Five of Harper's teammates -- Trevor Kirk, Andy Weissberg, Wes Hunt, Scott Dysinger and Donn Roach -- shared their fondness and admiration for him during the juco tournament in Grand Junction. They know that his high profile helped lure more scouts to Southern Nevada games and help boost everyone's pro aspirations.

"He's an awesome teammate," Kirk said of Harper. "He'll get down the line and do some things that you'd think a superstar wouldn't do. Every day he works harder and harder to get better. He's not one of those guys who thinks, 'Oh, I'm good, so I'm going to take a break here and there.'"

Said Roach: "He's a great kid and I love him to death. We'll mess with him a little bit and say things like, 'You're the best ever.' But he takes it good. He doesn't walk around with his head held high or his nose in the air or anything."

Center of attention

Harper has had his share of on-field flare-ups this season, and they suggest he has some growing up to do. In March, he engaged in a running dialogue with the Western Nevada team bench. First, the Western players rode him hard, and Harper responded by taking his sweet time on a home run trot. The next day, Harper tried to gun down a baserunner rounding first base from his post in right field. When the Western Nevada players continued to bark at him, he bowed in acknowledgement and was ejected from the game.

A National League scout in attendance said that Harper's ejection was a "joke" and never should have occurred. Harper's teammates agreed, and said he's handled himself well amid frequently trying circumstances.

"It happens everywhere he goes," Scott Dysinger said. "People are on him; harsh stuff, and guys making fun of him. It's all jealousy. They're not going to make fun of someone who sucks. They're always going to talk crap about someone when they're better. That's just how it is."

The occasional potshot notwithstanding, Chambers said he's never had a moment of doubt about Harper's character.

"People forget that he's 17 years old and he should be a junior in high school," Chambers said. "So they're going to try to get under his skin, and they tried hard, and about the middle of this season our team decided that we were going to be deaf the rest of the way. That was probably the best move we made. If we didn't answer back, the bench jockeying across the field seemed to stop faster."

Harper didn't help his reputation any when he was ejected from Southern Nevada's 10-8 JUCO World Series loss to San Jacinto on Wednesday for contesting a called third strike by drawing a line in the dirt with his bat. He received a two-game suspension, and was back at the team hotel when the Coyotes were eliminated by Iowa Western on Thursday.

Now all roads lead to the draft, and the inevitable challenges of pro ball. Harper has always been the best player on the field, doesn't know what it means to struggle with a bat in his hands, and is sure to be tested by raucous fans in small minor league towns.

But he's certainly familiar with expectations. In a 13-5 win over Pitt Community College in Grand Junction, Harper singled twice, drew a walk, scored three runs, blocked about 10 pitches in the dirt, made an aggressive tag play at home, stole a base and threw out a runner attempting to steal.
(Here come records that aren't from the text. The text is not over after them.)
With DFT (r2SCAN), we obtain for tetragonal LaNi12 [I4/mmm, No. 139] a B_0 of 156 GPa.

Calculated properties

- Ni7Al (No. 225): OFR2 mean atomic volume 10.6 Å³ per atom
- CdMg3Se4 (I-42m): r²SCAN mean atomic volume 26.8 Å³ per atom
Calculated properties

gaseous SnCl3(OH) (name: trichloro(hydroxo)tin) was studied in ωB97X-D3(BJ), where its largest Cl-Sn-O angle equals 110 degrees.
DFT results

Crystal; Space group; Case; Method; V/N [Å^3/atom]; measured
Ru2W3Si10; No. 12; -; GGA-PBEsol; 13.2; -
SnIn3Au2; No. 160; -; PET-OMAD-S (machine-learned potential); 23.6; -
In3GaSe4; P3m1; -; DFT-LDA; 27.2; -
cubic BaFeO3; Pm-3m; +0.5% biaxial strain in the (001) plane; GGA-PBE; 12.5; unstrained BaFeO3 (R3m): volume = 13.08 Å³/atom (293 K, diffraction)
Al3Co14Eu2; No. 166; -; PBE+U; 13.4; -
CdHgSe2; No. 156; -; PET-OMat-S (machine-learned potential); 30.4; -
GaInScN3; No. 156; -1.6% isotropic strain within the (10-10) plane; PET-OMAD-S (machine-learned potential); 10.8; -
Sn4CsAs3; No. 123; -; DFT-LDA; 30.3; -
[HISS] orthorhombic calcium metagermanate perovskite, -2.25% biaxial strain in the (100) plane: calculated VBM–CBM gap = 5.24 eV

Task: estimate the r²SCAN result for Hf4Mo (C2/m).
Answer: ΔEf 0.0 eV per atom

Q: What does HISS give for Sn₃In₃Pd₄ (P2/c)?
A: The calculated band-gap energy is 0.0 eV.

Q: What does EAM (force field) give for CuTa4W5 (P4/mmm)?
A: The atomic volume is 16 Å^3/atom.

Q: What does sX-LDA give for Ag₂MgGeSe₄ (Ama2) (remark: doubtful: it includes the strain energy of another functional's geometry)?
A: The relative energy vs. I-4 ordering is 16.57 meV atom⁻¹.

Q: What does GW (G0W0 from r2SCAN) give for Sn3Br2I4 (P-3m1) (at 6 GPa)?
A: The calculated minimum vertical band gap is 1.967 eV.

Task: estimate the GGA-PBEsol result for RhMnP (P-62m).
Answer: atomic volume 13 Å^3/atom

Experiment gives C14H20MnN2O10 (P-1) a volume of 9.37 Å³/atom (295 K, diffraction).
Q: What does r2SCAN+D3(BJ) give for C₁₄H₂₀MnN₂O₁₀ (P-1)?
A: The atomic volume is 9 Å^3/atom.

Task: estimate the rev-vdW-DF2 result for Y₂CI₂ (P-3m1).
Answer: bulk modulus K 37 GPa

Task: estimate the GAM result for Zn₃Cd₄MgS₈ (P3m1) (remark: doubtful: it includes the strain energy of another functional's geometry).
Answer: ΔEf -0.6 eV per atom

Q: What does GGA-PBEsol give for Ni3Sn2Bi (Cmcm)?
A: The atomic volume is 17 Å^3/atom.

Task: estimate the PET-OMat-S (machine-learned potential) result for Sc4Fe3Pd (Cmmm) (remark: doubtful: it relaxed to a cell whose proportions differ from the given one's by over 8%).
Answer: frequency of the lowest Γ-point optical mode (negative values denote imaginary frequencies) 108.0 1/cm

Q: What does PET-MAD-S 1.6 (machine-learned potential) give for BaAg2SiSe4 (I-42m)?
A: The bulk modulus K is 43 GPa.

Task: estimate the WC result for SnPdAg₂ (P2₁/m) (applied [010]–[100] shear of +4.5%).
Answer: density of states N(E) averaged over approximately EF ± 0.2 eV 0.366 states/eV per atom

Task: estimate the MACE-MPA-0 (machine-learned potential) result for TiCo4Al5 (P4/mmm).
Answer: elastic stiffness constant C44 136.6 GPa, νH 0.258, longitudinal sound speed in the polycrystalline material 7.483 km/s, speed of sound (shear waves, polycrystal) 4.274 km/s and θD from elastic constants 609.8 K

Task: estimate the r²SCAN result for TlBiCl6 (R-3m).
Answer: conduction-band effective mass 0.59 m_e

Task: estimate the PET-OMat-S (machine-learned potential) result for Al₃RuNi (Cmmm).
Answer: ΔEf -0.6 eV per atom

We ran r2SCAN+rVV10 on triclinic C6H12N6O10Zn in P-1 and found that its mean atomic volume is 9.0 A^3/atom. In the lab, it shows a volume of 9.57 Å³/atom (220 K, diffraction).
We ran r2SCAN+rVV10 on triclinic C6H7O3F in P1 and found that its mean atomic volume is 7.9 A^3/atom. Measurements on it find a volume of 8.39 Å³/atom (150 K, diffraction).
We ran r2SCAN meta-GGA on rhombohedral Ba8PtAu4 in R-3m and found that its mean atomic volume is 44.4 A^3/atom.
We ran r2SCAN meta-GGA on orthorhombic Ni8AlGe2 in Immm and found that its mean atomic volume is 11.6 A^3/atom.
We ran r2SCAN+U+rVV10 on triclinic HgMoCl6 in P-1 and found that its mean atomic volume is 25.7 A^3/atom.
When tetragonal Ti10GaSb5 in I422 is calculated with r2SCAN meta-GGA, the mean atomic volume is 18.1 A^3/atom.
We ran r2SCAN+rVV10 on tetragonal Ba3HfS5 in I4/mcm and found that its mean atomic volume is 28.4 A^3/atom.
We ran r2SCAN+rVV10 on KLiTiSe3 in C2/c and found that its mean atomic volume is 24.9 A^3/atom.
When tetragonal SrMgGaSn2 in I-4m2 is calculated with r2SCAN meta-GGA, the mean atomic volume is 27.2 A^3/atom.
We ran r2SCAN+rVV10 on triclinic C16H4N2S2F6 in P-1 and found that its mean atomic volume is 11.5 A^3/atom. Experiment gives it a volume of 11.86 Å³/atom (93 K, diffraction).
We ran r2SCAN+rVV10 on K3AgPu2Se6 in C2/m and found that its mean atomic volume is 28.4 A^3/atom.
We ran r2SCAN meta-GGA on YMg6Hf in Cmmm and found that its mean atomic volume is 23.3 A^3/atom.
We ran r2SCAN+U on orthorhombic CuMgPt2O6 in Cmmm and found that its mean atomic volume is 10.8 A^3/atom.
We ran r2SCAN meta-GGA on CuSbTe in P213 and found that its mean atomic volume is 23.4 A^3/atom.
We ran r2SCAN meta-GGA on orthorhombic Nb14WFe in Cmmm and found that its mean atomic volume is 17.5 A^3/atom.
When orthorhombic Pd5Pt6Al in Cmmm is calculated with r2SCAN meta-GGA, the mean atomic volume is 14.9 A^3/atom.
We ran r2SCAN+U on monoclinic Ba3V4(PO4)6 in P21 and found that its mean atomic volume is 13.2 A^3/atom.
We ran r2SCAN meta-GGA on tetragonal Nb2Pd9Au in P4/mmm and found that its mean atomic volume is 15.4 A^3/atom.
When KTlBaCl6 in P-31c is calculated with r2SCAN+rVV10, the mean atomic volume is 32.4 A^3/atom.
We ran r2SCAN+rVV10 on monoclinic SnSiTe3 in C2/m and found that its mean atomic volume is 33.8 A^3/atom.
When monoclinic Li3PmBi2S6 in C2/m is calculated with r2SCAN meta-GGA, the mean atomic volume is 21.7 A^3/atom.
When monoclinic C14H10CdN12S2 in C2/c is calculated with r2SCAN+rVV10, the mean atomic volume is 11.8 A^3/atom.
We ran r2SCAN meta-GGA on monoclinic TiMo5 in C2/m and found that its mean atomic volume is 15.6 A^3/atom.
When hexagonal AgMnS2 in P63/mmc is calculated with r2SCAN meta-GGA, the mean atomic volume is 20.1 A^3/atom.
When monoclinic Mn6Ga3C2N in C2/m is calculated with r2SCAN meta-GGA, the mean atomic volume is 11.7 A^3/atom.
When tetragonal RhMoO4 in I41md is calculated with r2SCAN+U, the mean atomic volume is 10.9 A^3/atom.
When monoclinic CaPu(PO4)2 in C2/m is calculated with r2SCAN+U, the mean atomic volume is 13.5 A^3/atom.
We ran r2SCAN meta-GGA on monoclinic Ni4Ge3Si in P21/m and found that its mean atomic volume is 12.9 A^3/atom.
When Sc3SeS3 in I4132 is calculated with r2SCAN meta-GGA, the mean atomic volume is 21.1 A^3/atom.
When triclinic Tl4H4Te2O10·10H2O in P-1 is calculated with r2SCAN+rVV10, the mean atomic volume is 10.2 A^3/atom.
When tetragonal CaZn4Al2 in I4/mmm is calculated with r2SCAN meta-GGA, the mean atomic volume is 17.0 A^3/atom.
We ran r2SCAN+rVV10 on monoclinic CaHCl3 in P21/c and found that its mean atomic volume is 21.1 A^3/atom.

At the r2SCAN+rVV10 level, intermetallic PdBi (P63/mmc) (remark: with most of the surface rearranged) shows a particle elongation (Gibbs–Wulff construction) of 1.04, an equilibrium morphology flatness of 1, a percentage of total facet area from the dominant form in the equilibrium morphology of 56 %, a weighted surface energy of the Wulff shape of 0.905 J/m2, a formation energy ΔEf for a 5 nm crystallite of -0.148 eV atom⁻¹ and a sphericity Ψ of the equilibrium particle shape of 0.95.

According to r2SCAN+rVV10, Ca15Bi32SnO64 (calcium bismuth tin oxide) (Cm) (no spin) has a formation enthalpy of -1.9 eV atom⁻¹.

Yet still, a reporter asked Chambers to comment on how Harper's teammates "picked him up" when he failed to contribute much to the Southern Nevada cause.

A strong support group certainly helps, and Harper has lots of guidance at his disposal. Chambers has earned high marks for the way he's handled his star prodigy this season. No matter what you think of Boras, he always demands focus and accountability from his players. And Harper's parents, Ron and Sheri, made sure to pass along their blue-collar sensibilities to Bryce and his two siblings.

"I don't put him on a pedestal," Ron Harper said. "That's everybody else. I still have him doing his stuff around the house and keeping it simple. I try to treat him just like any other 17-year-old."

Millions of dollars and thousands more headlines await, but first things first: Bryce Harper, the best power-hitting prospect in recent memory, has some trash to take out and a lawn that needs to be mowed.